**EXERCISE A:**
Using the text on branding in education, decide whether each statement agrees with it. Reply yes or no to each and quote the deciding words exactly.
(i) Trish Rubin's comments are set in bold.
(ii) The article about the New Jersey principal was posted several months earlier.
(iii) Value can be defined in only one way.
**EXERCISE B:**
Answer these questions from the text on branding in education.
(i) In which county is New Milford High School located?
(ii) On which network's news was Eric Sheninger seen?
(iii) What is described as "an integral component of a brands ability to promise value"?

***** EXERCISE PASSAGE *****

The Value of Branding in Education

by Eric Sheninger, Principal at New Milford High School located in Bergen County, NJ.

The following is a guest blog post that I did for Trish Rubin's EdVentures in a New York MINUTE. Trish wanted to know my thoughts on whether or not branding has a place in education. Below is the entire blog post with Trish Rubin's comments italicized:

Several months ago, I posted an article about a New Jersey principal named Eric Sheninger whom I had seen on the CBS news conducting the business of "BRAND ed" in his school by introducing social media to his History curriculum. I've followed him through the social media, and learned so much from watching him in that element. I asked him to be a guest blogger today on the topic of Branding as a strategy for educational leaders to improve culture and student performance. I will meet with Eric next week to see his school, meet him in person and continue the Brand Conversation as I develop my book. With thanks to this dynamic leader, here's Eric's response to a few initial questions I posed regarding his understanding of branding.

What Does "Brand" Mean to you?

To me a brand promises value through the evolution of a unique identity that relates to a specific audience or stakeholder group. Value can be defined in many ways. Some brands promise durability, health, style, safety, taste, convenience, or savings. Brands are designed to stand out and ultimately influence the consumer in a fashion that builds trust in the product. Sustaining a sense of trust is an integral component of a brands ability to promise value.

***** INFORMATION SHOWN *****

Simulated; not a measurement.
{"formula": "CaCoTeO6", "space_group": "C2", "property": "infrared spectrum", "method": {"name": "r²SCAN+U (U = 2.3 eV on Co), from the harmonic vibrations at Γ and the Born charges, with those charges from Berry phases, and with the electronic permittivity in HSE06", "program": "dft", "known_error": "In our tests of r²SCAN on 200 measured infrared and Raman lines of 41 crystals, half of the frequencies were within 1.6% and nine in ten within 7%, soft ones worst, but no intensity was compared with a measurement; none of those tests was on a magnet."}, "notes": ["In our tests HSE06's electronic permittivity was 5% below the measured one in MnO, and 7 to 25% below PBEsol+U's in four oxides.", "By symmetry, the optical modes are 11A + 13B, seen in both Raman and infrared spectra.", "Only a few kinds of bond are examined in naming a mode's motion, so it may also stretch others.", "The lines are at their harmonic, transverse frequencies. Stability away from Γ wasn't calculated. Intensities are areas, averaged over directions and for a mole of the formula as it's written. A relative one has the largest as 100. Brackets give the direction of the field that is absorbed. Only the main shares of the kinetic energy are given.", "The values leave out spin–orbit coupling.", "The remaining notes are on the crystal's structure and ground state.", "The crystal's structure is within 0.1 Å of space group P312.", "In our tests on oxides, the gap in r²SCAN with a U missed measured ones by 0.5 eV on average, and was about as often too wide as too narrow.", "r²SCAN+U can choose the wrong magnetic order, or give one to a crystal that really has none.", "With a U, an order of the d orbitals can distort a crystal far more than it really does."], "caution": "The crystal's structure or ground state is in some doubt; see the notes after the results.", "values": {"infrared_active_lines": 24, "strongest_line_cm-1": 508, "its_intensity_km_per_mol": 1235, "total_intensity_km_per_mol": 5759, "highest_polar_longitudinal_frequency_cm-1": 744, "lines": [{"frequency_cm-1": 186, "symmetry": "B (⊥ b)", "relative_intensity": 10, "raman_active": true, "kinetic_energy": "Ca 38%, O 37%"}, {"frequency_cm-1": 189, "symmetry": "A (∥ b)", "relative_intensity": 14, "raman_active": true, "kinetic_energy": "Ca 86%"}, {"frequency_cm-1": 189, "symmetry": "B (⊥ b)", "relative_intensity": 11, "raman_active": true, "kinetic_energy": "Ca 76%"}, {"frequency_cm-1": 222, "symmetry": "B (⊥ b)", "relative_intensity": 16, "raman_active": true, "kinetic_energy": "Ca 31%, O 29%, Te 27%"}, {"frequency_cm-1": 235, "symmetry": "B (⊥ b)", "relative_intensity": 5, "raman_active": true, "kinetic_energy": "O 75%"}, {"frequency_cm-1": 240, "symmetry": "A (∥ b)", "relative_intensity": 3, "raman_active": true, "kinetic_energy": "O 94%"}, {"frequency_cm-1": 304, "symmetry": "B (⊥ b)", "relative_intensity": 11, "raman_active": true, "kinetic_energy": "O 63%, Ca 20%"}, {"frequency_cm-1": 321, "symmetry": "B (⊥ b)", "relative_intensity": 29, "raman_active": true, "kinetic_energy": "O 74%, Te 23%"}, {"frequency_cm-1": 330, "symmetry": "A (∥ b)", "relative_intensity": 0, "raman_active": true, "kinetic_energy": "O 99%"}, {"frequency_cm-1": 339, "symmetry": "A (∥ b)", "relative_intensity": 26, "raman_active": true, "kinetic_energy": "O 71%, Te 27%"}, {"frequency_cm-1": 384, "symmetry": "A (∥ b)", "relative_intensity": 0, "raman_active": true, "kinetic_energy": "Co 47%, O 38%"}, {"frequency_cm-1": 390, "symmetry": "B (⊥ b)", "relative_intensity": 5, "raman_active": true, "kinetic_energy": "Co 46%, O 33%, Te 21%"}, {"frequency_cm-1": 493, "symmetry": "B (⊥ b)", "relative_intensity": 80, "raman_active": true, "kinetic_energy": "O 76%, Co 23%", "motion": "stretches Co–O"}, {"frequency_cm-1": 508, "symmetry": "A (∥ b)", "relative_intensity": 100, "raman_active": true, "kinetic_energy": "O 80%, Co 20%", "motion": "stretches Co–O"}, {"frequency_cm-1": 521, "symmetry": "B (⊥ b)", "relative_intensity": 48, "raman_active": true, "kinetic_energy": "O 89%", "motion": "stretches Co–O"}, {"frequency_cm-1": 539, "symmetry": "A (∥ b)", "relative_intensity": 8, "raman_active": true, "kinetic_energy": "O 99%", "motion": "stretches Co–O"}, {"frequency_cm-1": 579, "symmetry": "B (⊥ b)", "relative_intensity": 4, "raman_active": true, "kinetic_energy": "O 91%", "motion": "stretches Co–O and Te–O"}, {"frequency_cm-1": 597, "symmetry": "A (∥ b)", "relative_intensity": 19, "raman_active": true, "kinetic_energy": "O 92%", "motion": "stretches Te–O"}, {"frequency_cm-1": 613, "symmetry": "B (⊥ b)", "relative_intensity": 2, "raman_active": true, "kinetic_energy": "O 96%", "motion": "stretches Te–O"}, {"frequency_cm-1": 625, "symmetry": "A (∥ b)", "relative_intensity": 12, "raman_active": true, "kinetic_energy": "O 98%", "motion": "stretches Co–O"}, {"frequency_cm-1": 659, "symmetry": "B (⊥ b)", "relative_intensity": 45, "raman_active": true, "kinetic_energy": "O 70%, Co 20%", "motion": "stretches Te–O and Co–O"}, {"frequency_cm-1": 700, "symmetry": "B (⊥ b)", "relative_intensity": 7, "raman_active": true, "kinetic_energy": "O 94%", "motion": "stretches Te–O"}, {"frequency_cm-1": 708, "symmetry": "A (∥ b)", "relative_intensity": 0, "raman_active": true, "kinetic_energy": "O 100%", "motion": "stretches Te–O"}, {"frequency_cm-1": 713, "symmetry": "A (∥ b)", "relative_intensity": 10, "raman_active": true, "kinetic_energy": "O 94%", "motion": "stretches Te–O"}]}, "structure": {"cell": {"a": 5.028, "b": 8.603, "c": 5.085, "beta": 90.57}, "sites": [["Ca", "2a", 0, 0, 0], ["Co", "2b", 0, 0.6699, 0.5], ["Te", "2b", 0, 0.331, 0.5], ["O", "4c", 0.129, 0.5019, 0.7071], ["O", "4c", 0.1795, 0.8087, 0.7086], ["O", "4c", 0.1908, 0.1835, 0.7113]], "relaxed_in": "r²SCAN+U (U = 2.3 eV on Co)", "starting_structure": "a guess, made by putting other elements into a structure that a learned potential had relaxed, and scaling its cell"}, "ground_state": {"method": "r²SCAN+U", "program": "dft", "energy_above_hull_meV_per_atom": 7, "magnetic_order": "ferromagnetic", "kind_of_order_is_decided_in_this_method": false}, "notes_on_the_results": {"notes": ["The Born charges, as means over directions and each element's atoms, are 2.81 for Ca, 2.80 for Co, 4.89 for Te and −1.75 for O. A line's dipole needn't follow from the mean Born charges, since their principal values run from 1.47 to 3.50 for Co, from 2.20 to 6.49 for Te and from −3.13 to −0.84 for O.", "The remaining notes are on the crystal's structure and ground state.", "The crystal's relaxation began in space group P312 with 9 atoms in the primitive cell, and didn't keep that symmetry.", "The magnetic order is undecided, since the lowest states are too close to rank with confidence.", "The gap depends on the order: in r²SCAN+U and on the same k-points, another state, with opposed spins and no net moment, has a gap that is 0.07 eV wider."]}, "run_times": {"this_property": ["r²SCAN+U finite-difference Γ-point phonons with their ground state (9 atoms, 128 k-points, spin-polarised): 2.0 min on 16 vCPUs (AMD EPYC).", "r²SCAN+U single point with Berry-phase polarisation (9 atoms, 6×6×6 k-mesh, spin-polarised): 16 s on 4 vCPUs (AMD EPYC).", "r²SCAN+U single point with Berry-phase polarisation, 27 runs (9 atoms, 6×6×6 k-mesh, spin-polarised): 9 to 21 s each on 16 vCPUs, summing to 7.0 min.", "HSE06 single point (9 atoms, 36 k-points, spin-polarised): 60 s on 16 vCPUs (Intel Xeon).", "HSE06 DFPT permittivity and Born charges with their ground state (9 atoms, 36 k-points, further k-points of its own for the field's response, spin-polarised): 1.9 min on 16 vCPUs (AMD EPYC).", "Together these used 3.2 vCPU-hours."]}}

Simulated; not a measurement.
{"formula": "Sc6GeP2S3", "space_group": "C2/m", "property": "relaxed structure and formation energy", "method": {"name": "r²SCAN", "program": "dft", "known_error": "On compounds other than oxides and halides in our tests, it missed measured formation enthalpies by 0.06 eV per atom and volumes by 1.6% on average. Its competing phases and elements may have used any of our builds. Put on one zero, their energies agreed within 0.13 meV per atom in nine of ten, but about one magnetic run in fifty ended in another state."}, "notes": ["A learned potential took the relaxation's first steps, and DFT finished it. No distortion of lower symmetry was looked for, except any that an order of spins or orbitals brings, so the crystal may be unstable against one.", "The hull is built from a list of measured and predicted phases of these elements, in the same method. Most of those were relaxed by a learned potential and then loosely by DFT, which in a few left the potential's cell as it was.", "In our tests the cohesive energies of 22 transition metals missed by 0.4 eV per atom on average, and a compound carries its elements' errors in proportion.", "The states at the Fermi level are averaged over about 0.1 eV.", "A label such as Sc1 counts that element's sites, in the structure's order.", "Our list of phases has no other structure of this formula, so none was compared."], "structure": {"cell": {"a": 16.384, "b": 3.744, "c": 7.521, "beta": 103.56}, "sites": [["Sc", "4i", 0.1664, 0, 0.0893], ["Sc", "4i", 0.1697, 0, 0.5778], ["Sc", "4i", 0.4986, 0, 0.7496], ["Ge", "2a", 0, 0, 0], ["P", "4i", 0.3331, 0, 0.666], ["S", "2c", 0, 0, 0.5], ["S", "4i", 0.3327, 0, 0.1679]], "relaxed_in": "r²SCAN", "before_relaxation": {"source": "a calculated one from the Alexandria database", "space_group": "C2/m", "cell": {"a": 16.389, "b": 3.747, "c": 7.531, "beta": 103.57}, "sites": [["Sc", "4i", 0.1672, 0, 0.0893], ["Sc", "4i", 0.1698, 0, 0.5779], ["Sc", "4i", 0.4987, 0, 0.7474], ["Ge", "2a", 0, 0, 0], ["P", "4i", 0.3333, 0, 0.6663], ["S", "2c", 0, 0, 0.5], ["S", "4i", 0.333, 0, 0.168]]}}, "values": {"formation_energy_eV_per_atom": -1.823, "energy_above_hull_meV_per_atom": 7, "cohesive_energy_eV_per_atom": 5.46, "band_gap_eV": 0.0, "states_at_fermi_level_per_eV_per_atom": 0.29, "unenhanced_sommerfeld_coefficient_mJ_per_K2_per_mol_of_atoms": 0.68, "density_g_per_cm3": 3.71, "volume_Å3_per_atom": 18.69, "magnetic_order": "none", "dimensions_of_bonding": 3, "is_polar": false, "nearest_neighbours_Å": {"Sc–P": 2.6, "Sc–Ge": 2.65, "Sc–S": 2.65}, "neighbours": {"Sc1": "2 P at 2.62 Å, 3 S (1 at 2.65 and 2 at 2.69 Å), 1 Ge at 2.65 Å and 12 Sc at 3.66 to 3.86 Å", "Sc2": "3 P (1 at 2.60 and 2 at 2.61 Å), 3 S (2 at 2.68 and 1 at 2.70 Å) and 12 Sc at 3.64 to 3.86 Å [ScP₃S₃ octahedron]", "Sc3": "1 P at 2.64 Å, 2 Ge at 2.65 Å and 3 S (2 at 2.65 and 1 at 2.69 Å) [ScPS₃, with angles of 89, 90, 91 and 180°]", "Ge": "6 Sc at 2.65 Å [octahedron]", "P": "6 Sc at 2.60 to 2.64 Å", "S1 and S2": "6 Sc at 2.65 to 2.70 Å"}, "shortest_distances_of_other_pairs_Å": {"Ge–Ge": 3.74}, "lowest_mixture_of_other_formulas": [{"formula": "Sc3GeS2", "space_group": "Immm", "share_of_atoms": 0.5, "formation_energy_eV_per_atom": -1.76, "structure_is_from": "Alexandria"}, {"formula": "Sc3P2S", "space_group": "Immm", "share_of_atoms": 0.5, "formation_energy_eV_per_atom": -1.899, "structure_is_from": "OQMD"}], "energy_above_that_mixture_meV_per_atom": 7}, "notes_on_the_results": {"notes": ["Through its 2 P and 3 S, Sc1 shares edges with 8 Sc, and corners with 9 Sc (Sc–P/S–Sc 89 to 180°). Through its 3 P and 3 S, Sc2 shares edges with 12 Sc, and corners with 6 Sc (Sc–P/S–Sc 179 to 180°). Through its 1 P and 3 S, Sc3 shares edges with 5 Sc, and corners with 10 Sc (Sc–P/S–Sc 89 to 180°). That count leaves out Ge.", "The formation energy is relative to hcp Sc (ferromagnetic in r²SCAN, unlike the real metal; the moments lower that metal by about 40 meV per Sc atom), diamond Ge, black P (measured enthalpies usually start from red P or else from white P, which lies higher) and orthorhombic S₈.", "No lower state came from starting with parallel spins."]}, "run_times": {"relaxation_and_ground_state": ["The learned potential PET-MAD, first guess at the structure, which DFT may not use (12 atoms): 10 s on 4 vCPUs (AMD EPYC).", "r²SCAN single point, 2 runs (12 atoms): 12 s (36 k-points, spin-polarised) and 12 s (160 k-points, light settings) on 4 vCPUs (AMD EPYC).", "r²SCAN single point, 3 runs (12 atoms): from 10 s (160 k-points, spin-polarised, light settings) to 13 s (450 k-points) on 16 vCPUs (AMD EPYC), summing to 34 s.", "r²SCAN relaxation (12 atoms, 200 k-points, 5 steps): 16 s on 16 vCPUs (AMD EPYC).", "r²SCAN single point with band energies (12 atoms, 240 k-points, bands at 282 k-points): 15 s on 16 vCPUs (AMD EPYC).", "Together these used 20 vCPU-minutes."]}}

*****

**TASK SOLUTION A:**
(i) No: "with Trish Rubin's comments italicized"
(ii) Yes: "Several months ago, I posted an article about a New Jersey principal named Eric Sheninger"
(iii) No: "Value can be defined in many ways."

**TASK SOLUTION B:**
(i) Bergen County
(ii) CBS
(iii) Sustaining a sense of trust